The Fundamental Question of Metaphysics • 41

Is it Being’s fault that Being is so confused, and is it the fault of the word that it remains so empty, or is it our fault, because in all our bustling and chasing after beings, we have nevertheless fallen out of Being? What if the fault is not our own, we of today, nor that of our immediate or most distant forebears, but rather is based in a happening that runs through Western history from the inception onwards, a happening that the eyes of all historians will never reach, but which nevertheless happens—formerly, today, and in the future? What if it were possible that human beings, that peoples in their greatest machinations and exploits, have a connection to beings but have long since fallen out of Being, without knowing it, and what if this were the innermost and most powerful ground of their decline? [Cf. Being and Time §38, especially pp. 179ff.]28

These are not questions that we pose here casually, nor do we pose them on account of some predisposition or worldview. Instead, they are questions to which we are forced by that prior question, which springs necessarily from the main question: “How does it stand with Being?”—a sober question perhaps, but certainly a very useless question, too. And yet a question, the question: “Is ‘Being’ a mere word and its meaning a vapor, or is it the spiritual fate of the West?”
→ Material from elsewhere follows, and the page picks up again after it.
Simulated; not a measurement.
{"formula": "K2HI", "space_group": "Pnma", "property": "relaxed structure and formation energy", "method": {"name": "r²SCAN+rVV10", "program": "dft"}, "notes": ["A learned potential took the relaxation's first steps, and DFT finished it. No distortion of lower symmetry was looked for, except any that an order of spins or orbitals brings, so the crystal may be unstable against one.", "The values with spin–orbit coupling rest on a further run, with no atom moved. All the others leave it out.", "The hull is built from a list of measured and predicted phases of these elements, in the same method. Most of those were relaxed by a learned potential and then loosely by DFT, which in a few left the potential's cell as it was.", "The formation energy leaves out zero-point energy, which matters with so much hydrogen.", "A label such as K1 counts that element's sites, in the structure's order.", "The formation energy is relative to bcc K, H₂ molecules and solid I₂.", "Our list of phases has no other structure of this formula, so none was compared.", "The gap in r²SCAN+rVV10 is typically 20 to 30% too narrow, by our tests."], "structure": {"cell": {"a": 7.62, "b": 4.789, "c": 14.075}, "sites": [["K", "4c", 0.1417, 0.25, 0.2428], ["K", "4c", 0.1816, 0.25, 0.5297], ["H", "4c", 0.4142, 0.25, 0.1108], ["I", "4c", 0.1176, 0.25, 0.8698]], "relaxed_in": "r²SCAN+rVV10", "before_relaxation": {"source": "a calculated one from the Alexandria database", "space_group": "Pnma", "cell": {"a": 7.793, "b": 4.821, "c": 14.409}, "sites": [["K", "4c", 0.1432, 0.25, 0.2454], ["K", "4c", 0.1835, 0.25, 0.5293], ["H", "4c", 0.4149, 0.25, 0.1102], ["I", "4c", 0.1126, 0.25, 0.8685]]}}, "values": {"formation_energy_eV_per_atom": -0.981, "energy_above_hull_meV_per_atom": 20, "cohesive_energy_eV_per_atom": 2.39, "band_gap_eV": 4.02, "gap_is_direct": true, "least_direct_gap_eV": 4.02, "density_g_per_cm3": 2.67, "volume_Å3_per_atom": 32.1, "magnetic_order": "none", "formation_energy_with_spin_orbit_eV_per_atom": -0.974, "band_gap_with_spin_orbit_eV": 4.02, "least_direct_gap_with_spin_orbit_eV": 4.02, "dimensions_of_bonding": 3, "is_polar": false, "nearest_neighbours_Å": {"K–H": 2.69, "K–I": 3.49}, "neighbours": {"K1": "2 H at 2.69 and 2.79 Å (172° apart) and 4 I (2 at 3.49 and 2 at 3.51 Å) [KH₂I₄ octahedron, angles 86 to 97°]", "K2": "3 H (2 at 2.75 and 1 at 2.84 Å) and 3 I (1 at 3.61 and 2 at 3.63 Å) [KH₃I₃ octahedron, angles 78 to 121°]", "H": "5 K at 2.69 to 2.84 Å", "I": "7 K at 3.49 to 3.63 Å"}, "shortest_distances_of_other_pairs_Å": {"K–K": 3.75}, "lowest_mixture_of_other_formulas": [{"formula": "KH", "space_group": "Fm-3m", "share_of_atoms": 0.5, "formation_energy_eV_per_atom": -0.309, "structure_is_from": "the Materials Project"}, {"formula": "KI", "space_group": "Fm-3m", "share_of_atoms": 0.5, "formation_energy_eV_per_atom": -1.693, "structure_is_from": "the Materials Project"}], "energy_above_that_mixture_meV_per_atom": 20}, "notes_on_the_results": {"notes": ["No moments survive from a start with parallel spins.", "The band gap is direct, at a point near k = (0, 0.44, 0). Here k is in the reciprocal axes of the conventional cell."], "on_the_method": {"known_error": "On compounds with a large volume per atom in our tests, it missed measured formation enthalpies by 0.06 eV per atom and volumes by 1.7% on average. Its competing phases and elements may have used any of our builds. Put on one zero, their energies agreed within 0.13 meV per atom in nine of ten, but about one magnetic run in fifty ended in another state."}}, "run_times": {"relaxation_and_ground_state": ["The learned potential PET-MAD, first guess at the structure, which DFT may not use (16 atoms): 10 s on 4 vCPUs (AMD EPYC).", "r²SCAN+rVV10 single point, 3 runs (16 atoms): from 13 s (12 k-points) to 19 s (24 k-points, spin-polarised) on 4 vCPUs (Intel Xeon), summing to 48 s.", "r²SCAN+rVV10 relaxation (16 atoms, 24 k-points, 5 steps): 14 s on 16 vCPUs (Intel Xeon).", "r²SCAN+rVV10 single point with band energies, 2 runs (16 atoms, 24 k-points): 9 s (bands at 14 k-points) and 15 s (bands at 31 k-points) on 16 vCPUs (Intel Xeon).", "r²SCAN+rVV10 single point with band energies (16 atoms, 24 k-points, bands at 11 k-points): 18 s on 4 vCPUs (Intel Xeon).", "r²SCAN+rVV10+SOC single point with band energies (16 atoms, 12 k-points, bands at 14 k-points): 17 s on 16 vCPUs (Intel Xeon).", "Together these used 20 vCPU-minutes."]}}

This Europe, in its unholy blindness always on the point of cutting its own throat, lies today in the great pincers between Russia on the one side and America on the other. Russia and America, seen metaphysically, are both the same: the same hopeless frenzy of unchained technology and of the rootless organization of the average man. When the farthest corner of the globe [29|41] has been conquered technically and can be exploited economically; when any incident you like, in any place you like, at any time you like, becomes accessible as fast as you like;


28. In parentheses in the 1953 edition.